Overall, available PRC writings suggest a tentative prioritization of maritime spheres: (1) near seas and first island chain, (2) waters out to the second island chain, (3) the western Pacific out to a third island chain bisecting Hawaii and the northern Indian Ocean, (4) the Atlantic Ocean, Mediterranean Sea, and Arctic Ocean, and (5) beyond. Few sources explicitly delineate such layers, but few, if any, disagree.21
Additionally, Beijing may advance dramatically in “new strategic frontiers,” where it enjoys particular room for maneuver as rival powers struggle to invest the requisite resources to compete in less-established areas featuring extreme conditions. China is already attempting to achieve a more comprehensive, active presence globally, including in geophysically extreme zones of particular importance, such as sea depths and the seabed, outer space, and the Arctic and Antarctic. Major General Xiao Tianliang emphasizes that “the view of time and space in war has undergone profound changes…the battlespace is expanding rapidly…. Space and cyberspace have become new commanding heights of military competition.”22 The map below projects Beijing’s maritime priorities geographically. It illustrates the aforementioned maritime strategic zones and offers the best official depiction available of key Maritime Silk Road sea lanes in Xi’s BRI.23 It also plots the PLA Navy’s current bases as well as potential future first-priority and second-priority ports that might conceivably offer special access and support.24
Constraints on China’s Power in the Maritime Domain
China is developing capabilities to project power globally and throughout emerging domains. It does so multifariously, including through enhanced overseas presence and activities in order to secure citizens, assets, and access to material resources while attempting to circumvent or neutralize chokepoints. Beijing may well make considerably greater strides worldwide and muster forces with robust global influence and reach. Indeed, Xi’s call for a “world-class navy” by 2049 demands no less.

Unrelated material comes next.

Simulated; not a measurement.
{"formula": "Ge3N4", "space_group": "Fd-3m", "property": "a first look at the mean thermal expansion and, from orthorhombic up, each axis's", "method": {"name": "quasi-harmonic phonons in a learned potential, starting from the crystal as relaxed in r²SCAN", "program": "the learned potential PET-MAD", "settings": {"potential": "PET-MAD"}, "run_in": "PET-MAD", "by_quantity": ["bulk modulus: PET-MAD, Reuss's bound at 300 K, on a structure that the potential relaxed and DFT didn't", "Grüneisen parameter, linear thermal expansion: PET-MAD, quasi-harmonic to first order, on a structure that the potential relaxed and DFT didn't, at 300 K", "heat capacity: PET-MAD, quasi-harmonic to first order, at constant pressure, on a structure that the potential relaxed and DFT didn't, at 300 K", "mean linear thermal expansion: PET-MAD, quasi-harmonic to first order, on a structure that the potential relaxed and DFT didn't"], "in_general": "The potential, not DFT, relaxes the crystal, whose phonons are calculated with it pulled and pushed. Grüneisen's relation gives the expansion, at the volume of 0 K. A potential's phonons can change erratically with strain. Which axis expands most is often wrong. The potential gives the forces and stresses. Our own scripts relax the crystal and take its compliance and force constants by finite differences, phonopy interpolates those, and the scripts sum over the modes.", "caveats": ["This first-order formula was chosen here over the full quasi-harmonic one because it matched measured expansions better, and this crystal may have been among those compared."]}, "values": {"mean_linear_thermal_expansion_at_300_K_by_a_learned_potential_in_10⁻⁶/K": 5.6, "mean_linear_thermal_expansion_from_300_to_1000_K_by_a_learned_potential_in_10⁻⁶/K": 7.4, "mean_Grüneisen_parameter_at_300_K_by_a_learned_potential": 1.37, "thermal_pressure_coefficient_at_300_K_by_a_learned_potential_in_MPa/K": 3.84, "Reuss_bulk_modulus_at_300_K_by_a_learned_potential_in_GPa": "224.0 (and 235.6 at 0 K without vibrations)", "heat_capacity_at_constant_pressure_at_300_K_by_a_learned_potential_in_J/(K·mol_of_atoms)": 17.0, "thermal_expansion_along_a_at_300_K_by_a_learned_potential_in_10⁻⁶/K": 5.6, "thermal_expansion_along_b_at_300_K_by_a_learned_potential_in_10⁻⁶/K": 5.6, "thermal_expansion_along_c_at_300_K_by_a_learned_potential_in_10⁻⁶/K": 5.6}, "structure": {"origin_choice": 2, "cell": {"a": 8.215}, "sites": [["Ge", "8a", 0.125, 0.125, 0.125], ["Ge", "16d", 0.5, 0.5, 0.5], ["N", "32e", 0.2581, 0.2581, 0.2581]], "relaxed_in": "r²SCAN", "starting_structure": "a calculated one from the Materials Project"}, "notes_on_the_results": {"notes": ["Thermal expansion, quasi-harmonic to first order, in the learned potential PET-MAD, which learned r²SCAN. The potential itself relaxed the crystal, to 9.87 Å³ per atom, and every value here is for that structure, which DFT didn't relax. The phonons are on a dense mesh, with the crystal pulled and pushed a little. It leaves out electrons, spins, defects, melting and other changes of phase, and any anharmonicity beyond the modes' shift with strain.", "At 300 K the mean linear coefficient is 5.6 × 10⁻⁶/K. The mean coefficient is 1.6 at 100 K, 4.0 at 200 K, 6.6 at 400 K, 7.2 at 500 K, 7.8 at 700 K, 8.1 at 1000 K and 8.3 at 1300 K, and averages 7.4 from 300 to 1000 K. The modes and the stiffness are kept as at 0 K, so a real crystal's coefficient usually rises further when hot.", "At 300 K the coefficient is the mean Grüneisen parameter, 1.37, times the heat capacity, 2.81 J/(K cm³), over three times the bulk modulus, 226.7 GPa by Reuss's bound, all at the volume that zero-point motion gives at 0 K. The first two multiply to the thermal pressure coefficient, by which the pressure rises at fixed volume: 3.84 MPa/K.", "The lowest third of the modes, at 206 cm⁻¹ on average and with 94% of their kinetic energy on Ge, have a Grüneisen parameter of 1.34, and add 2.5 × 10⁻⁶/K to the mean coefficient. For the middle third (69% on N, and so perhaps on both sides of a gap in the spectrum) those are 1.29 and 1.8, and for the highest (689 cm⁻¹, 96% on N) 1.52 and 1.4.", "Zero-point motion changes the static crystal's volume by +0.84%, and warming to 300 K by a further +0.25%. That takes the bulk modulus from the static crystal's 235.6 GPa to 224.0. The heat capacity at 300 K is 16.8 J/(K·mol of atoms) at constant volume, and 17.0 at constant pressure."]}, "run_times": {"this_calculation": ["The learned potential PET-MAD, relaxation (14 atoms): 9 s on 4 vCPUs (AMD EPYC).", "The learned potential PET-MAD, relaxation, and quasi-harmonic phonons in supercells (14-atom unit cell): 62 s on 4 vCPUs (AMD EPYC).", "Together these used 4.7 vCPU-minutes."]}}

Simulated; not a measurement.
{"formula": "GeS", "space_group": "P2_1/m", "property": "point defect", "of": {"defect": "interstitial Ge"}, "method": {"name": "r²SCAN+rVV10 supercell at one k-point, searched from several starting structures in PBEsol, corrected for its size, and set against HSE06's band edges", "program": "VASP 6.6.1, with our DFT code for the band edges and the permittivity, and pydefect 0.10.1 for the correction"}, "notes": ["Charges from +4 to −2 were calculated, in a supercell of 48 atoms whose images lie 10.6 Å apart. There, at one mean-value k-point, away from Γ, VASP relaxed 32 defect structures with PBEsol, and then, with r²SCAN+rVV10, the best at each charge that the defect held. A relaxation stops, often at its first step in the second functional, once it is predicted to gain under 4 meV more in the first or 8 meV in the second, and that gain is counted. One that runs out of steps may have up to 50 meV left. The size correction (after Kumagai and Oba) uses a static permittivity of 10 to 40 by axis.", "Each charge's spin was chosen at a k-point that splits degenerate levels, and in PBEsol unless another came close there, so a higher one may be the true one. Only the nearest neighbours are listed, so longer bonds may be left out."], "caution": "Some of these results are doubtful; see the notes after them.", "structure": {"cell": {"a": 4.495, "b": 3.636, "c": 5.639, "beta": 110.66}, "sites": [["Ge", "2e", 0.2421, 0.25, 0.389], ["S", "2e", 0.1326, 0.25, 0.7771]], "relaxed_in": "r²SCAN+rVV10", "starting_structure": "a calculated one from the Alexandria database"}, "values": {"stable_charges": null, "transition_levels": null, "formation_energy_with_fermi_level_at_valence_band_top_eV": null, "formation_energy_with_fermi_level_in_mid_gap_eV": null}, "ground_state": {"method": "r²SCAN+rVV10", "program": "our DFT code", "energy_above_hull_meV_per_atom": 50, "magnetic_order": "none"}, "notes_on_the_results": {"notes": ["The perfect crystal gains by a distortion that a defect or a carrier set off in another calculation, so it is probably unstable at 0 K, and these numbers are for the undistorted form.", "The band edges are HSE06's, by our DFT code, 0.5 eV apart. Aligned by the mean electrostatic potential, HSE06's valence-band top lies 0.11 eV below r²SCAN+rVV10's, and its conduction-band bottom 0.18 eV above r²SCAN+rVV10's, whose gap is 0.18 eV with the supercell's settings. Unless it is said below, a deep level stays put while those edges move, so its depth changes by that edge's shift.", "The defect's levels aren't settled, since at a charge of +4 the whole cell rearranged. Started from the same rearrangement, the perfect supercell gains nothing that matters in PBEsol, so the rearrangement is the defect's own, and reaches too far for this cell.", "The study goes on without counting those runs of the defect, so none of the numbers below is settled. As the Fermi level rises through the gap, the defect's charge goes from +2 to +1, then −1. (+2/+1) lies 0.05 eV above the valence-band top and 0.41 eV below the conduction-band bottom. (+1/−1) lies 0.41 eV above the valence-band top and 0.05 eV below the conduction-band bottom. It takes more than one electron at once, but there the charge 0 lies 0.01 eV higher, so near that a negative U isn't shown.", "At a charge of +2, it has 3 S at 2.31 to 2.71 Å and 2 Ge at 2.68 to 2.78 Å, and one Ge atom has moved 0.9 Å away from it. At a charge of +1, with one unpaired electron and 59% of the atoms' spin on two Ge, it has 1 S at 2.30 Å and 3 Ge at 2.62 to 2.70 Å. At a charge of −1, with one unpaired electron and 35% of the atoms' spin on one Ge, it has 1 S at 2.24 Å and 2 Ge at 2.49 Å, and one S atom has moved 1.1 Å away from it.", "Formation energy, not settled: 2.37 eV with the Fermi level in mid-gap (2.09 eV at the valence-band top and 2.50 eV at the conduction-band bottom), under the conditions of growth that favour the defect most, with a chemical potential, counted from the element at 0 K, of 0.00 eV for Ge, in equilibrium with elemental Ge. These energies put the crystal 50 meV per atom above its competing phases of other formulas, so it is taken as level with them, which narrows the chemical potentials' range or fixes them.", "At a charge of +4 at least one starting structure didn't settle, or rearranged the whole cell, and is left out. That near the valence-band top, and at so high a charge, (+2/+1) may not lie in the gap at all, given the error of the correction for the cell's size.", "These further numbers aren't settled. Another state at a charge of +4 isn't counted, since the whole cell rearranged. If it is counted, then by r²SCAN+rVV10's own states, at +4, +3, +2, +1, 0, −1 and −2, the uncounted state at a charge of +4 misses being stable by 0.46 eV.", "The remaining notes are on the crystal's structure and ground state.", "Another structure of this formula, a measured one (COD 2107064) in space group Pnma, whose strongest bonds, judged by their lengths, form layers, lies 30 meV per atom below the crystal.", "In r²SCAN+rVV10, a gap as narrow as this crystal's is often half the real one, or less."], "on_the_method": {"known_error": "This sort of defect wasn't checked systematically, but donors' levels deeper than 0.1 eV were 0.4 eV from measured ones on average, and anion vacancies' 0.6 eV; formation energies were 0.5 eV off for Schottky and Frenkel pairs, nearly all in halides, and a like calculation of neutral oxygen vacancies was 0.8 eV off."}}, "run_times": {"this_property": ["Our DFT code, r²SCAN single point, 2 runs (4 atoms): 4 s (96 k-points) and 8 s (420 k-points) on 4 vCPUs (AMD EPYC).", "Our DFT code, r²SCAN single point with band energies, 4 runs (4 atoms, 270 k-points): from 5 s (bands at 20 k-points) to 10 s (bands at 390 k-points) on 4 vCPUs (AMD EPYC), summing to 29 s.", "Our DFT code, HSE06 single point with band energies, 3 runs (4 atoms, 180 k-points): from 54 s (bands at 5 k-points) to 69 s (bands at 10 k-points) on 16 vCPUs (AMD EPYC), summing to 3.0 min.", "Our DFT code, r²SCAN single point with band energies (4 atoms, 200 k-points, bands at 4 k-points): 6 s on 4 vCPUs (AMD EPYC).", "Our DFT code, r²SCAN DFPT Γ-point phonons, permittivity and Born charges with their ground state (4 atoms, 420 k-points, further k-points of its own for the field's response): 32 s on 16 vCPUs (AMD EPYC).", "pydefect, finite-size charge corrections, 32 runs: 2 s each on 4 vCPUs (Intel Xeon), summing to 64 s.", "Its runs, timed or not, include those on the perfect crystal, and any on an element, but not those behind its hull of competing phases."]}}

However, China’s geography and political system impose an unusually severe power-distance (“loss of strength”) gradient. Radiation out into contested spaces and domains increases reliance on vulnerable land facilities, other fixed support points, and concentrated platforms such as carriers. China’s homeland supports a dense network of potent counter-intervention capabilities, but the intensity with which it is incentivized and able to project military power attenuates markedly with distance from shore. Beijing has progressively less reason to project power maximally at longer ranges, particularly under potentially contested conditions.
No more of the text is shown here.